The Faces of 90.5 WESA
Tue June 3, 2014
Abandoned Eyesores Get a Second Chance
Abandoned buildings often deteriorate into community eyesores and remain untouched health hazards for decades. However, a new grant awarded to Beaver and Lawrence Counties from the EPA will be used to get abandoned sites on the path towards being redeveloped.
Beaver County received $600,000 and Lawrence County, $400,000 in federal “brownfields” grant money, which will pay for inspections and health risk assessments on derelict properties.
Kristeen Gaffney, Chief of the Brownfields Program for the EPA’s Region Three Office, says brownfields can be shut down steel mills, closed dry cleaners, small-scale industrial sites, or even older residential buildings.

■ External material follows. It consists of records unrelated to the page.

Relaxed structures: Co(0001) on NbN(001) (rock salt structure)

The metal film is strained to fit the substrate, and the learned potential PET-MAD placed it. DFT then relaxed the substrate's upper half and the film's two nearest planes, with the rest of the film rigid.

The substrate's slab alone (20 N and 20 Nb atoms), relaxed in r2SCAN+rVV10:
40
Lattice="3.1134 3.1134 0 -6.2269 9.3404 0 0 0 26.2146" pbc="T T F"
N 1.54 1.564 5.5
N -1.573 4.677 5.5
N 1.54 4.677 5.5
N -4.687 7.791 5.5
N -1.573 7.791 5.5
Nb -0.018 3.12 5.794
Nb 3.095 3.12 5.794
Nb -3.132 6.233 5.794
Nb -0.018 6.233 5.794
Nb -3.132 9.346 5.794
N 0 0 7.846
Nb 1.557 1.557 7.847
N 0 3.114 7.846
Nb -1.557 4.67 7.847
Nb 1.557 4.67 7.847
N -3.113 6.227 7.846
N 0 6.227 7.846
Nb -4.67 7.784 7.847
Nb -1.557 7.784 7.847
N -3.114 9.34 7.846
N 1.473 4.507 10.036
N -1.503 4.831 10.038
N -4.847 7.685 10.04
N -1.433 7.831 10.044
N 1.582 1.607 10.052
Nb -0.162 3.06 10.144
Nb 0.165 6.254 10.149
Nb -3.206 9.198 10.148
Nb -3.108 6.379 10.152
Nb -6.172 9.385 10.159
Nb 1.529 1.546 12.122
Nb -1.586 4.684 12.118
Nb 1.593 4.678 12.122
Nb -4.648 7.809 12.126
Nb -1.549 7.775 12.121
N 0.006 3.142 12.402
N -3.122 6.243 12.423
N 0.009 6.217 12.407
N -3.098 9.359 12.401
N -3.124 12.433 12.426

The substrate's slab alone (20 N and 20 Nb atoms), relaxed in r2SCAN+rVV10:
40
Lattice="3.1134 3.1134 0 -6.2269 9.3404 0 0 0 26.2146" pbc="T T F"
N 1.54 1.564 5.5
N -1.573 4.677 5.5
N 1.54 4.677 5.5
N -4.687 7.791 5.5
N -1.573 7.791 5.5
Nb -0.018 3.12 5.794
Nb 3.095 3.12 5.794
Nb -3.132 6.233 5.794
Nb -0.018 6.233 5.794
Nb -3.132 9.346 5.794
N 0 0 7.846
Nb 1.557 1.557 7.847
N 0 3.114 7.846
Nb -1.557 4.67 7.847
Nb 1.557 4.67 7.847
N -3.113 6.227 7.846
N 0 6.227 7.846
Nb -4.67 7.784 7.847
Nb -1.557 7.784 7.847
N -3.114 9.34 7.846
N -1.535 4.689 10.053
N 1.579 4.689 10.053
N -4.648 7.803 10.053
N -1.535 7.803 10.053
N -4.648 10.916 10.053
Nb 0.02 3.131 10.184
Nb -3.094 6.245 10.184
Nb 0.02 6.245 10.184
Nb -6.207 9.359 10.184
Nb -3.094 9.358 10.184
Nb 1.538 1.547 12.151
Nb -1.575 4.66 12.151
Nb 1.538 4.66 12.151
Nb -4.689 7.774 12.151
Nb -1.575 7.774 12.151
N -0.017 3.105 12.46
N 3.096 3.105 12.46
N -3.131 6.218 12.46
N -0.017 6.218 12.46
N -3.131 9.332 12.46

The strained film alone (36 Co atoms), relaxed in r2SCAN+rVV10:
36
Lattice="3.1134 3.1134 0 -6.2269 9.3404 0 0 0 26.2146" pbc="T T F"
Co 0.701 0.904 14.484
Co -1.028 2.634 14.484
Co 1.393 3.326 14.484
Co -2.758 4.364 14.484
Co -0.336 5.056 14.484
Co -2.066 6.785 14.484
Co -3.796 8.515 14.484
Co -1.374 9.207 14.484
Co -3.104 10.937 14.484
Co 0.38 2.312 16.396
Co 2.802 3.004 16.396
Co -1.35 4.042 16.396
Co 1.072 4.734 16.396
Co -3.079 5.772 16.396
Co -0.658 6.463 16.396
Co -4.809 7.501 16.396
Co -2.388 8.193 16.396
Co -4.117 9.923 16.396
Co 0.698 0.903 18.426
Co -1.032 2.633 18.426
Co 1.39 3.325 18.426
Co -2.761 4.362 18.426
Co -0.34 5.054 18.426
Co -2.07 6.784 18.426
Co -3.799 8.514 18.426
Co -1.378 9.205 18.426
Co -3.107 10.935 18.426
Co 0.352 2.287 20.43
Co 2.774 2.979 20.43
Co -1.378 4.016 20.43
Co 1.044 4.708 20.43
Co -3.107 5.746 20.43
Co -0.686 6.438 20.43
Co -4.837 7.476 20.43
Co -2.416 8.168 20.43
Co -4.145 9.897 20.43

Relaxed surfaces of Al4ScMg3B16 (P6/mmm)

Miller indices refer to the conventional cell with roughly a = 6.1 Å, c = 6.7 Å. A slab's termination, or an adsorbate's site, needn't be the most stable one. Unless it was free, the lattice is the bulk crystal's, which may come from another functional.

A (0001) slab (8 Al, 32 B, 6 Mg and 2 Sc atoms), relaxed in r2SCAN with the first 24 atoms held:
48
Lattice="6.0724 0 0 -3.0362 5.2589 0 0 0 26.5889" pbc="T T F"
B 1.521 0.878 10.614
B 4.551 0.878 10.614
B 0 1.757 10.614
B 3.036 1.753 10.584
B 0 3.506 10.584
B 3.036 3.502 10.614
B -1.515 4.38 10.614
B 1.515 4.38 10.614
Sc 0 0 12.401
Mg 3.036 0 12.401
Mg -1.518 2.629 12.401
Mg 1.518 2.629 12.401
B 1.521 0.878 14.188
B 4.551 0.878 14.188
B 0 1.757 14.188
B 3.036 1.753 14.218
B 0 3.506 14.218
B 3.036 3.502 14.188
B -1.515 4.38 14.188
B 1.515 4.38 14.188
Al 0 0 15.77
Al 3.036 0 15.77
Al -1.518 2.629 15.77
Al 1.518 2.629 15.77
B 1.514 0.874 7.484
B 4.559 0.874 7.484
B 0 1.748 7.484
B 3.036 1.753 7.511
B 0 3.506 7.511
B 3.036 3.511 7.484
B -1.522 4.385 7.484
B 1.522 4.385 7.484
Al 0 0 8.973
Al 3.036 0 8.972
Al -1.518 2.629 8.972
Al 1.518 2.629 8.972
B 3.036 1.753 17.305
B 0 3.506 17.305
B 1.524 0.88 17.367
B 4.549 0.88 17.367
B 0 1.759 17.367
B 3.036 3.5 17.367
B -1.513 4.379 17.367
B 1.513 4.379 17.367
Sc 0 0 19.12
Mg 3.036 0 19.156
Mg -1.518 2.629 19.156
Mg 1.518 2.629 19.156

A (10-11) slab (12 Al, 48 B, 9 Mg and 3 Sc atoms), relaxed in r2SCAN with the first 24 atoms held:
72
Lattice="6.0724 0 0 3.0362 8.5473 0 0 0 26.0983" pbc="T T F"
B 4.551 6.018 11.596
B 7.594 6.018 11.596
B 3.036 1.91 11.717
B 6.072 1.931 11.739
Al 1.518 3.694 12.003
Al 4.554 3.694 12.003
Mg 3.036 7.968 12.003
Sc 6.072 7.968 12.003
B 3.036 5.457 12.267
B 6.072 5.478 12.288
B 1.515 1.369 12.41
B 4.558 1.369 12.41
B 6.072 4.378 13.648
B 3.036 4.404 13.664
B 1.515 0.289 13.795
B 4.558 0.289 13.795
Al 3.036 2.076 14.076
Al 6.072 2.076 14.076
Mg 4.554 6.35 14.076
Mg 7.591 6.35 14.076
B 1.515 3.864 14.356
B 4.558 3.864 14.356
B 3.036 8.321 14.503
B 6.072 8.295 14.487
B 1.525 0.676 7.62
B 4.547 0.676 7.62
Mg 3.036 2.633 7.688
B 6.072 5.217 7.747
B 3.036 5.257 7.714
Sc 6.072 2.619 7.752
Al 4.562 6.877 7.827
Al 7.582 6.877 7.827
B 3.036 0.128 8.055
B 6.072 0.189 8.074
B 4.551 4.608 8.22
B 7.594 4.608 8.22
B 3.036 7.58 9.512
B 1.517 3.478 9.622
B 4.555 3.478 9.622
B 6.072 7.647 9.551
Mg 1.522 1.059 9.956
Mg 4.551 1.059 9.956
Al 3.036 5.255 9.96
Al 6.072 5.275 9.971
B 4.549 7.127 10.208
B 7.596 7.127 10.208
B 3.036 2.992 10.336
B 6.072 2.97 10.314
B 1.515 2.801 15.757
B 4.558 2.801 15.757
B 3.036 7.206 15.884
B 6.072 7.21 15.892
Al 1.519 0.51 16.111
Al 4.553 0.51 16.111
Sc 3.036 4.712 16.135
Mg 6.072 4.711 16.112
B 3.036 2.269 16.435
B 6.072 2.261 16.424
B 4.561 6.695 16.52
B 7.584 6.695 16.52
B 6.072 1.18 17.849
B 3.036 1.169 17.854
B 4.555 5.596 18.058
B 7.59 5.596 18.058
Mg 1.509 3.112 18.312
Mg 4.563 3.112 18.312
Al 3.036 7.482 18.31
Al 6.072 7.476 18.275
B 1.517 0.554 18.36
B 4.556 0.554 18.36
B 6.072 5.15 18.474
B 3.036 5.198 18.507

A (11-22) slab (20 Al, 80 B, 15 Mg and 5 Sc atoms), relaxed in r2SCAN with the first 48 atoms held:
120
Lattice="9.0705 0 0 0 10.5177 0 0 0 25.2093" pbc="T T F"
B 4.125 1.753 10.815
B 4.148 3.502 10.836
B 4.148 7.016 10.836
B 4.125 8.765 10.815
Al 1.956 2.629 10.904
Mg 6.492 2.629 10.904
Al 1.956 7.888 10.904
Mg 6.492 7.888 10.904
B 8.835 1.757 10.973
B 8.858 3.506 10.993
B 8.858 7.012 10.993
B 8.835 8.761 10.973
Al 0.94 0 12.032
Mg 5.475 0 12.032
B 3.134 0.878 11.961
B 3.129 4.38 11.966
Al 0.94 5.259 12.032
Sc 5.475 5.259 12.032
B 3.129 6.137 11.966
B 3.134 9.639 11.961
B 7.817 0.878 12.103
B 7.821 4.38 12.098
B 7.821 6.137 12.098
B 7.817 9.639 12.103
B 2.115 1.757 13.091
B 2.093 3.506 13.071
B 2.093 7.012 13.071
B 2.115 8.761 13.091
B 6.825 1.753 13.248
Mg 4.459 2.629 13.16
Al 8.994 2.629 13.16
B 6.803 3.502 13.228
B 6.803 7.016 13.228
Mg 4.459 7.888 13.16
Al 8.994 7.888 13.16
B 6.825 8.765 13.248
B 1.097 0.878 14.221
B 1.101 4.38 14.216
B 1.101 6.137 14.216
B 1.097 9.639 14.221
Sc 3.443 0 14.287
Al 7.978 0 14.287
Mg 3.443 5.259 14.287
Al 7.978 5.259 14.287
B 5.789 0.878 14.354
B 5.784 4.38 14.358
B 5.784 6.137 14.358
B 5.789 9.639 14.354
Sc 0.474 5.259 7.446
Mg 0.575 0 7.452
B 7.028 0.767 7.544
B 7.028 9.751 7.544
B 7.202 4.452 7.613
B 7.202 6.066 7.613
Al 4.941 0 7.668
B 2.88 0.822 7.731
Al 5.068 5.259 7.725
B 2.88 9.696 7.731
B 2.894 4.453 7.755
B 2.894 6.064 7.755
Al 3.961 2.603 8.413
Al 3.961 7.915 8.413
Mg 8.468 2.639 8.471
Mg 8.468 7.878 8.471
B 6.164 1.806 8.566
B 6.133 3.49 8.56
B 6.133 7.028 8.56
B 6.164 8.712 8.566
B 1.772 1.774 8.685
B 1.785 3.481 8.679
B 1.785 7.037 8.679
B 1.772 8.744 8.685
Al 2.945 0 9.837
Sc 7.515 0 9.789
B 0.763 0.879 9.819
B 5.179 0.866 9.766
B 0.775 4.387 9.818
B 5.198 4.382 9.771
Mg 7.537 5.259 9.827
B 0.775 6.131 9.818
B 5.198 6.135 9.771
B 0.763 9.639 9.819
B 5.179 9.652 9.766
Al 2.977 5.259 9.86
Al 6.984 2.632 15.339
Al 6.984 7.885 15.339
B 0.073 1.756 15.355
B 4.737 1.782 15.409
Mg 2.4 2.63 15.367
B 0.092 3.503 15.371
B 4.751 3.501 15.433
B 0.092 7.015 15.371
B 4.751 7.017 15.433
Mg 2.4 7.887 15.367
B 4.737 8.735 15.409
B 0.073 8.761 15.355
B 8.186 0.856 16.528
B 8.15 4.41 16.506
B 8.15 6.108 16.506
B 8.186 9.662 16.528
B 3.79 0.839 16.631
B 3.74 4.423 16.575
B 3.74 6.095 16.575
B 3.79 9.679 16.631
Mg 1.456 0 16.677
Sc 1.448 5.259 16.657
Al 5.967 5.259 16.734
Al 5.996 0 16.794
B 7.07 1.814 17.442
B 7.028 3.437 17.437
B 7.028 7.081 17.437
B 7.07 8.704 17.442
Al 4.944 2.638 17.486
Al 4.944 7.879 17.486
B 2.87 1.853 17.582
B 2.741 3.395 17.581
B 2.741 7.123 17.581
B 2.87 8.664 17.582
Mg 0.318 2.638 17.735
Mg 0.318 7.879 17.735

A (10-12) slab (16 Al, 64 B, 12 Mg and 4 Sc atoms), relaxed in r2SCAN:
96
Lattice="6.0724 0 0 0 12.4909 0 0 0 26.2472" pbc="T T F"
Mg 1.499 12.345 7.479
Al 4.547 5.84 7.643
B 1.518 8.028 7.969
B 4.576 8.07 7.979
B 1.516 2.127 8.205
B 4.563 2.098 8.201
B 0.017 7.392 8.175
B 3.045 7.433 8.201
B 3.052 1.384 8.465
B 6.064 1.381 8.475
Mg 0.023 9.854 8.601
Sc 3.046 9.84 8.718
Al 0.042 3.631 8.811
Al 2.997 3.639 8.769
B 0.001 5.886 9.239
B 3.008 5.873 9.206
B 3.056 12.291 9.363
B 6.053 12.31 9.376
B 1.517 5.206 9.73
B 4.533 5.278 9.828
B 1.524 11.595 9.841
B 4.557 11.564 9.816
Al 1.519 1.398 10.325
Al 4.552 1.352 10.311
Mg 1.513 7.645 10.28
Mg 4.555 7.665 10.323
B 1.525 3.745 10.734
B 4.542 3.738 10.701
B 1.52 10.107 10.791
B 4.558 10.107 10.804
B 3.033 2.999 11.158
B 6.068 3.008 11.185
B 0.002 9.392 11.309
B 3.038 9.378 11.277
Al 6.069 11.674 11.646
Sc 6.071 5.449 11.712
Mg 3.026 5.463 11.716
Al 3.041 11.679 11.651
B 3.037 1.511 12.076
B 6.068 1.494 12.064
B 0.002 7.915 12.26
B 3.036 7.93 12.288
B 1.512 0.765 12.559
B 4.554 0.764 12.557
B 1.52 7.183 12.751
B 4.552 7.187 12.76
Mg 1.515 3.24 13.128
Mg 4.551 3.235 13.119
Al 1.519 9.482 13.12
Al 4.556 9.484 13.127
B 1.515 11.78 13.487
B 4.556 11.784 13.497
B 1.518 5.712 13.69
B 4.549 5.711 13.688
B 0 11.036 13.959
B 3.038 11.052 13.987
B 0.001 4.965 14.171
B 3.032 4.982 14.183
Sc 3.034 1.027 14.536
Mg 6.063 1.012 14.531
Al 0.005 7.288 14.596
Al 3.033 7.293 14.601
B 3.038 9.575 14.938
B 0.002 9.589 14.97
B 3.032 3.468 15.062
B 6.07 3.477 15.09
B 1.522 8.86 15.443
B 1.506 2.738 15.546
B 4.561 2.731 15.513
B 4.556 8.86 15.456
Al 1.516 5.124 15.936
Al 4.555 5.078 15.922
Mg 1.519 11.302 15.924
Mg 4.55 11.322 15.967
B 1.497 1.197 16.419
B 1.521 7.403 16.431
B 4.56 7.371 16.407
B 4.553 1.27 16.518
B 0.02 6.676 16.884
B 3.017 6.657 16.871
B 3.038 0.589 17.008
B 6.044 0.603 17.042
Al 3.078 2.845 17.436
Al 6.033 2.837 17.478
Sc 0.01 9.127 17.529
Mg 3.059 9.113 17.646
B 0.016 5.092 17.782
B 3.028 5.095 17.773
B 4.552 4.349 18.042
B 1.527 4.378 18.046
B 0.009 11.534 18.046
B 3.053 11.575 18.072
B 1.54 10.897 18.268
B 4.554 10.939 18.279
Al 1.511 0.636 18.604
Mg 4.536 6.622 18.768

A (0001) slab (16 Al, 64 B, 12 Mg and 4 Sc atoms), relaxed in r2SCAN:
96
Lattice="6.0724 0 0 0 10.5177 0 0 0 28.376" pbc="T T F"
Mg 1.506 7.852 7.523
Mg 4.567 7.852 7.523
Sc 0 0.114 7.648
Mg 0 5.181 7.662
B 1.535 0.897 9.241
B 4.537 0.897 9.241
B 1.533 6.125 9.241
B 4.54 6.125 9.241
B 3.036 7.009 9.23
B 0 8.769 9.235
B 3.036 8.77 9.219
B 1.531 9.658 9.207
B 4.541 9.658 9.207
B 0 1.774 9.267
B 3.036 1.772 9.253
B 0 3.504 9.286
B 3.036 3.502 9.263
B 1.536 4.368 9.259
B 4.537 4.368 9.259
B 0 7.006 9.295
Al 0 0.016 10.825
Al 3.036 0.019 10.774
Al 1.531 2.627 10.776
Al 4.541 2.627 10.776
Al 0 5.249 10.826
Al 3.036 5.248 10.773
Al 1.524 7.897 10.811
Al 4.548 7.897 10.811
B 1.522 0.877 12.404
B 4.55 0.877 12.404
B 3.036 1.747 12.378
B 0 1.757 12.414
B 0 3.501 12.391
B 3.036 3.497 12.4
B 1.514 4.374 12.405
B 4.559 4.374 12.405
B 1.515 6.137 12.399
B 4.557 6.137 12.399
B 0 7.013 12.377
B 3.036 7.012 12.377
B 0 8.759 12.396
B 3.036 8.767 12.35
B 1.52 9.639 12.391
B 4.552 9.639 12.391
Mg 1.519 2.626 14.192
Mg 4.553 2.626 14.192
Mg 0 5.256 14.191
Sc 3.036 5.255 14.174
Mg 1.517 7.885 14.184
Mg 4.555 7.885 14.184
Sc 0 10.514 14.202
Mg 3.036 10.515 14.185
B 1.521 0.878 15.977
B 4.551 0.878 15.977
B 0 1.753 15.999
B 3.036 1.754 15.999
B 0 3.508 16.026
B 3.036 3.5 15.98
B 1.516 4.381 15.985
B 4.556 4.381 15.985
B 1.514 6.136 15.972
B 4.558 6.136 15.972
B 0 7.006 15.998
B 3.036 7.016 15.962
B 0 8.755 15.976
B 3.036 8.76 15.985
B 1.522 9.633 15.971
B 4.55 9.633 15.971
Al 3.036 10.508 17.55
Al 1.512 2.638 17.565
Al 4.561 2.638 17.565
Al 0 5.278 17.602
Al 3.036 5.275 17.551
Al 1.505 7.886 17.6
Al 4.568 7.886 17.6
Al 0 10.507 17.602
B 1.504 0.866 19.135
B 4.569 0.866 19.135
B 3.036 1.747 19.081
B 0 1.75 19.146
B 3.036 3.51 19.141
B 1.501 6.155 19.135
B 4.571 6.155 19.135
B 0 7.031 19.123
B 3.036 7.033 19.109
B 0 8.761 19.113
B 3.036 8.763 19.09
B 1.501 9.627 19.117
B 4.572 9.627 19.117
B 0 3.512 19.157
B 1.505 4.4 19.169
B 4.568 4.4 19.169
Sc 3.036 5.373 20.728
Mg 3.036 10.44 20.714
Mg 1.53 2.593 20.853
Mg 4.542 2.593 20.853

“It’s basically any property that is potentially contaminated,” said Gaffney. “The first step is finding out whether or not it is contaminated, so it’s a brownfield just if there is potentially perceived contamination. You look at an old building or an old factory and think ‘Hmm, I wonder if there’s anything in there?’”
The assessments look for heavy metals in the soil, asbestos, lead paint, pesticides, and chemical solvents and spillages, among other things. Some of the money awarded to Beaver County will focus on sites that had underground petroleum storage tanks, such as old gas stations and auto-repair shops.
Only 264 brownfields grants were awarded nationwide this year. Beaver County had to complete an application and proposal that outlined the county’s plans for the money. Beaver will use the grants to conduct up to 22 hazardous waste assessments and 10 petroleum contamination inspections.
Although the money will not be used for demolition or construction, the contamination assessments are a vital step towards reusing abandoned properties, according to Gaffney. Many buildings stand unused for years because it is cheaper for investors and developers to buy and build on untouched land than to pay for property inspections or purchase potentially hazardous sites.
“It’s typically what we see because of the liability laws,” said Gaffney. “People are hesitant to take on that risk of buying a site if they don’t know what kind of potential liability or contamination issues they are going to be buying.”
Likewise, property owners are often unwilling to pay for the inspections that would make their land marketable.
“People are hesitant to make an investment if there’s a lot of unknowns about a property, so this money helps to address the unknowns,” said Gaffney.
With an earlier grant, Beaver County identified brownfield sites and made plans for potential re-development. Now the county has the money to take the next steps in redeveloping these properties. The money will chiefly be used for assessments, but there are other potential uses.
“They can use the funds for planning for the site, community outreach, and engaging the community in how to plan for the reuse of the site,” explained Gaffney.
Some brownfields will be sold to private investors, but others might be turned into community parks or other public areas. According to Gaffney, the EPA’s goal in awarding brownfields grants is to prevent the waste and abandonment of developed land.
“It’s sort of the concept of sustainability,” said Gaffney. “We want to try to protect our green areas as much as possible, and reusing these contaminated sites is a way to protect farmland, parkland, virgin land. But in addition, you could return some of these sites to public use as well. Many of our brownfield sites are repurposed back in to community assets.”